Basically - to quote Janine -
you commit to doing 30 minutes of genealogy research/organizing/whatever for 30 days in a row (i.e. the month of November). The “rules” of this challenge are very fluid. For example, you could decide that, for you, 30 minutes daily translates into 15 hours of activity over the course of the month.
I am in the process of downloading photos taken on my mobile phone at the State Library of Victoria a couple of weeks ago while doing some family history research into my Ellis ancestors. George and Isabella Ellis taught at country schools in Victoria, Australia from 1868-1881.
Yesterday I spent my 30 minutes reading about the history of the development of education in Victoria. Really interesting stuff.
Today I hope to save more images and print them out to learn more. It's a bit of a tedious process. I have to download the images and then edit them - cropping them and then print them out.
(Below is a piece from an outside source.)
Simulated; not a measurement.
{"formula": "C14H8ClCuN4", "space_group": "P2/c", "property": "orbital make-up of the electronic states", "method": {"name": "r²SCAN+rVV10, with Löwdin's projections of the states", "program": "our DFT code", "known_error": "In our tests on 61 crystals, our DFT code and VASP agreed within 0.05 eV on a centre and 1 point on a share nine times in ten, but another choice of orbitals often changes a share by 10 to 60% of itself, and typically moves a centre by 0.1 eV, or by 0.3 for an early metal's d and 0.7 for a metal's p."}, "notes": ["Our DFT code projects the states on free atoms' orbitals, made orthogonal by Löwdin's method, and our own script averages over energy, so counts and shares are approximate.", "A shell's centre is the mean energy of the middle 80% of its filled states, over all its element's atoms, and its marks are the means around their 10% and 90% points. Its count includes its share of the bonds, so a formally empty shell has one too.", "Energies are from the valence-band top, and states are counted down to −12 eV. A shell may have gaps between its marks, so its centre is a mean and needn't be a level. Weight in a distant band can pull a mark far out, and the centre too.", "The shares of the highest filled and the lowest empty state are means over any states that are degenerate with them. Those within 0.3 eV can differ, since a flatter band nearby can outweigh that state.", "The rest of the states lies in shells that aren't named, such as most elements' outer s, or in no orbital, as between the atoms. Most metals' empty p shells aren't projected on, so their neighbours' counts and shares take in part of that weight.", "The remaining notes are on the crystal's structure and ground state.", "r²SCAN binds monovalent Cu in halides too weakly against divalent Cu and the metal, by 0.3 to 0.5 eV for each Cu atom in our tests against measurement. So it makes the real CuCl, CuBr and CuI unstable, and halides with less Cu too stable.", "r²SCAN+rVV10 puts Cu's and Ag's filled d levels too high, so such a compound's gap is typically 0.6 to 1.1 eV too narrow, and can close."], "caution": "Some of these results are doubtful; see the notes after them.", "structure": {"cell": {"a": 3.651, "b": 12.042, "c": 12.804, "beta": 93.16}, "sites": [["Cu", "2e", 0, 0.0066, 0.25], ["C", "4g", 0.0661, 0.2337, 0.198], ["C", "4g", 0.0776, 0.4379, 0.2006], ["C", "4g", 0.0795, 0.3737, 0.7015], ["C", "4g", 0.1484, 0.334, 0.1483], ["C", "4g", 0.2344, 0.131, 0.0571], ["C", "4g", 0.2889, 0.329, 0.0488], ["C", "4g", 0.3324, 0.2261, 0.0034], ["N", "4g", 0.1029, 0.1333, 0.1521], ["N", "4g", 0.1574, 0.4665, 0.6525], ["H", "4g", 0.1426, 0.2954, 0.6646], ["H", "4g", 0.2601, 0.0496, 0.022], ["H", "4g", 0.3571, 0.4049, 0.0088], ["H", "4g", 0.4339, 0.2167, 0.9259], ["Cl", "2f", 0.5, 0.8934, 0.25]], "relaxed_in": "r²SCAN+rVV10", "starting_structure": "a measured one from the Crystallography Open Database"}, "values": {"filled_shells": {"Cu 3d": {"electrons_per_atom": 9.7, "centre_eV": -1.21, "lower_mark_eV": -3.5, "upper_mark_eV": -0.3}, "C 2p": {"electrons_per_atom": 2.4, "centre_eV": -6.75, "lower_mark_eV": -10.0, "upper_mark_eV": -3.2}, "N 2p": {"electrons_per_atom": 3.3, "centre_eV": -5.81, "lower_mark_eV": -9.8, "upper_mark_eV": -2.9}, "H 1s": {"electrons_per_atom": 0.6, "centre_eV": -7.58, "lower_mark_eV": -10.2, "upper_mark_eV": -5.1}, "Cl 3p": {"electrons_per_atom": 5.6, "centre_eV": -4.08, "lower_mark_eV": -5.3, "upper_mark_eV": -1.9}}, "shares_within_0.3_eV_of_the_valence_band_top_percent": {"Cu 3d": 69, "N 2p": 11, "Cl 3p": 8, "C 2p": 5, "H 1s": 1, "the rest": 6}, "shares_within_0.3_eV_of_the_conduction_band_bottom_percent": {"C 2p": 54, "N 2p": 41, "Cu 3d": 1, "the rest": 4}, "shares_of_the_highest_filled_state_percent": {"Cu 3d": 65, "Cl 3p": 12, "N 2p": 11, "C 2p": 6, "the rest": 6}, "shares_of_the_lowest_empty_state_percent": {"C 2p": 55, "N 2p": 39, "Cu 3d": 2, "the rest": 4}}, "ground_state": {"method": "r²SCAN+rVV10", "program": "our DFT code", "energy_above_hull_meV_per_atom": 221, "magnetic_order": "none"}, "notes_on_the_results": {"notes": ["What a shell has below the lowest energy that is counted, as in the 2s bands of N, O and F, is left out, so its count can be short. That limit may run through a band here, so the marks and centres of C 2p and H 1s may depend on it.", "The remaining notes are on the crystal's structure and ground state.", "Its volume ends 5% smaller than in the measured structure from which it began. The calculation leaves out thermal and zero-point expansion."]}, "run_times": {"this_property": ["Our DFT code, r²SCAN+rVV10 single point with density of states (56 atoms, 72 k-points, 375-point k-mesh for the density of states): 96 s on 16 vCPUs (AMD EPYC)."]}}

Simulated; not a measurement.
{"property": "local vibrational modes of a defect", "host": "crystalline InGaZnO₄, with Ga and Zn ordered in rows", "formula": "InGaZnO4", "defect": "N on a site of O", "symbol": "N_O", "charge": "0", "space_group_of_the_host": "P2/m", "series": ["Local modes of an atom on a site of O in crystalline InGaZnO₄, with Ga and Zn ordered in rows", "Local modes of N_O in crystalline InGaZnO₄, with Ga and Zn ordered in rows, by charge", "Local modes of N_O(0) across hosts"], "method": "Every value is calculated by DFT, and not measured, in the plane-wave PAW program VASP 6.6.1, and is in the meta-GGA r²SCAN unless it's under another method's name. The cell has 84 sites, on the lattice of r²SCAN in our DFT code, with one mean-value k-point, a cutoff of 500 eV and the PAW files Ga_d_GW, In_d, N_GW_new, O_GW_new and Zn_GW. Each run began with a rough one in PBEsol. The form and spin that it starts from were the lowest at this charge in HSE06, in a search of many sites, shapes and spins in our DFT code, on an earlier build, in which this charge is stable for some Fermi levels. Such a search misses a lower form in about 4% of cases. r²SCAN relaxed that start, and moved the light atom (N#1) by ±0.02 Å along three axes. The other force constants began as the perfect supercell's in r²SCAN, with guessed springs for new bonds. Those that a local mode needs were then calculated, by further moves along it, until at least 95% of it lay along calculated moves. That analysis is by our own code. To compare methods, the screened hybrid HSE06 and the GGAs PBEsol and RPBE were each set to relax the defect in that cell, and to move one light atom there along its stiffest axis. All keep that one lattice. Each method's own would change its values. There is no dispersion term, spin–orbit coupling, temperature or zero-point expansion of the lattice.", "lab_check": "For modes of heavier atoms, r²SCAN passed a check against 45 measured lines in semiconductors, with none in an oxide. It found no mode for one. Its harmonic values of the rest were 2.0% off on average and 9% at worst, and its changes between defects in one host were 8% off, with the right sign in 269 of the 270 that were over 3%. HSE06 was about 2% off, and PBEsol and RPBE 3 to 4% too low. Over both H and heavier atoms, 45 isotope shifts were 4.6% off. Most of the measured lines were read in abstracts, reviews and tables, and no mode in a gap of the host's bands was among them.", "known_error": "In 95 defects in oxides, nitrides and other crystals with wide gaps, a cell of about twice this size changed local modes by 0.5% on average and 2.6% at most, but for one that relaxed otherwise. A 2×2×2 k-mesh changed those of about 120 defects by 0.2% on average and 3% at most. Harder PAW files at 950 eV changed 115 defects' modes by 0.5% on average and 7% at most, and two others' structure or state. Moving every atom changed three defects' by at most 0.2%. A mode near a band's edge can count as local in one cell and not in another, and one can be missed if it's weakly localised, above all in a gap, or if it lies mostly on a displaced neighbour. Under 1,000 cm⁻¹ HSE06's values, which come from its forces, typically differ by under 1% from those that its energies give, but by up to 7% in the cases that were checked.", "definitions": "A local mode here lies outside the perfect crystal's phonon bands (over 1% above their top, or in a gap and 2.5% clear of them), and has at least 30% of its kinetic energy on the light atoms and their neighbours. The defect's other atoms may have modes of their own, which are given apart, and only where they were calculated and lie over 2% above the bands. The point group is that of the atoms within about 3 Å of the defect, to 0.05 Å. Modes that it makes degenerate are given as one, at their mean, since the cell's shape and its k-points can split them, and can lower the point group too. Wavenumbers are harmonic unless they're called anharmonic, and are for each element's commonest isotope. Whether a mode shows in infrared absorption or Raman scattering isn't calculated. A light atom's force constants and own wavenumbers are with every other atom held, along its three principal axes, and aren't lines of a spectrum. Its quartiles are those of the wavenumbers among which its kinetic energy along that axis is shared once all atoms move. Inside the host's bands these are rough, since they rest mostly on the perfect crystal's force constants, and are no sharp lines. A small v is a vacancy.", "structure_in_r²SCAN": {"shape": "One N lies on a 4-fold site of O, with 2 Ga at 1.92 Å and 2 Zn at 1.96 to 2.41 Å.", "point_group": "Cs", "atoms_Å": {"N#1": "0.000 0.000 0.000", "Ga#2": "0.018 -1.907 -0.181", "Ga#3": "-1.645 0.968 -0.179", "Zn#4": "1.685 0.971 -0.224"}, "largest_force_left_eV/Å": 0.007}, "electrons_in_r²SCAN": {"net_spin_μB": 1, "moments_in_the_atoms'_spheres_μB": {"N#1": 0.59}, "least_gap_within_one_spin_at_the_k_point_eV": 1.73, "energies_of_other_net_spins_above_it_unrelaxed_eV": {"3 μB": 2.91}}, "top_of_the_host's_phonon_bands_in_r²SCAN": "697 cm⁻¹, from the force constants of a perfect cell of 168 sites. Those lack the long-range field of the longest longitudinal optical waves, which may lie higher, or in a gap.", "local_modes": "In r²SCAN none was found about N#1, whose motion is shared among the host's own modes, or only weakly localised.", "light_atoms_in_r²SCAN": [{"atom": "N#1", "neighbours_Å": {"Ga#2": 1.916, "Ga#3": 1.917, "Zn#4": 1.958}, "principal_axes": [{"axis": "-0.50 0.86 0.00", "force_constant_eV/Å²": 21.4, "own_wavenumber_cm⁻¹": 644, "quartiles_cm⁻¹": [640, 700, 700]}, {"axis": "0.86 0.50 0.00", "force_constant_eV/Å²": 17.6, "own_wavenumber_cm⁻¹": 585, "quartiles_cm⁻¹": [590, 620, 630]}, {"axis": "0.00 0.00 1.00", "force_constant_eV/Å²": 6.98, "own_wavenumber_cm⁻¹": 368, "quartiles_cm⁻¹": [280, 340, 430]}]}], "own_wavenumber_of_N#1_along_its_stiffest_axis": {"by_method_cm⁻¹": {"r²SCAN": 644, "HSE06": 641, "PBEsol": 624, "RPBE": 637}, "methods'_range_as_%_of_their_mean": 3.2}, "bonds_by_method_Å": {"mean from N#1 to Ga#2 and Ga#3": {"r²SCAN": 1.916, "HSE06": 1.916, "PBEsol": 1.914, "RPBE": 1.912}}, "host_crystal": {"primitive_cell_Å": ["6.6346 0.0248 0.0275", "-1.6479 2.8543 0.0000", "1.6985 0.9806 8.6074"], "supercell_matrices": {"84 sites": [[1, 2, -1], [0, -2, -1], [-1, 2, 0]]}}, "run_times": ["r²SCAN relaxation, force constants and local modes, in VASP, in the small cell (84 atoms): 3,860 s on 16 vCPUs (Intel Xeon).", "HSE06 relaxation and displacements, in VASP, in the small cell (84 atoms): 6,502 s on 32 vCPUs (AMD EPYC).", "PBEsol relaxation and displacements, in VASP, in the small cell (84 atoms): 834 s on 16 vCPUs (Intel Xeon).", "RPBE relaxation and displacements, in VASP, in the small cell (84 atoms): 792 s on 16 vCPUs (AMD EPYC).", "r²SCAN single point at another spin, in VASP, in the small cell (84 atoms): 452 s on 16 vCPUs (Intel Xeon)."]}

I don't know about you but I cannot read and absorb stuff from the screen.
I took 126 photos and I have digitised and printed twenty-nine pages so I'm about a quarter of the way through. This morning it took me 30 minutes to start this blog post and print out six images. Crikey! At this rate it will take me another two to three weeks to digitise the rest. Gah! This is where a family historian's time goes.
Most of what I am printing out is from a history of educaiton in Victoria called Vision and Realisation published for the centenary of the establishment of education in Victoria.. The link to the catalogue record is here.
The history documents all sorts of data of interest to family historians e.g. curriculum, teachers salaries, inspectors, politics and funding. I learnt a new word in my reading last night which I hadn't heard of before - mensuration - do you know what that means? It's in relation to mathematics apparently. I'm googling it now. It means measurement -
- the part of geometry concerned with ascertaining lengths, areas, and volumes.
Who knew? Not me - but maths was never my strong point.
What have you been up to family history wise? Have you learned any new words? Did you enjoy school? Who were your favourite teachers and why?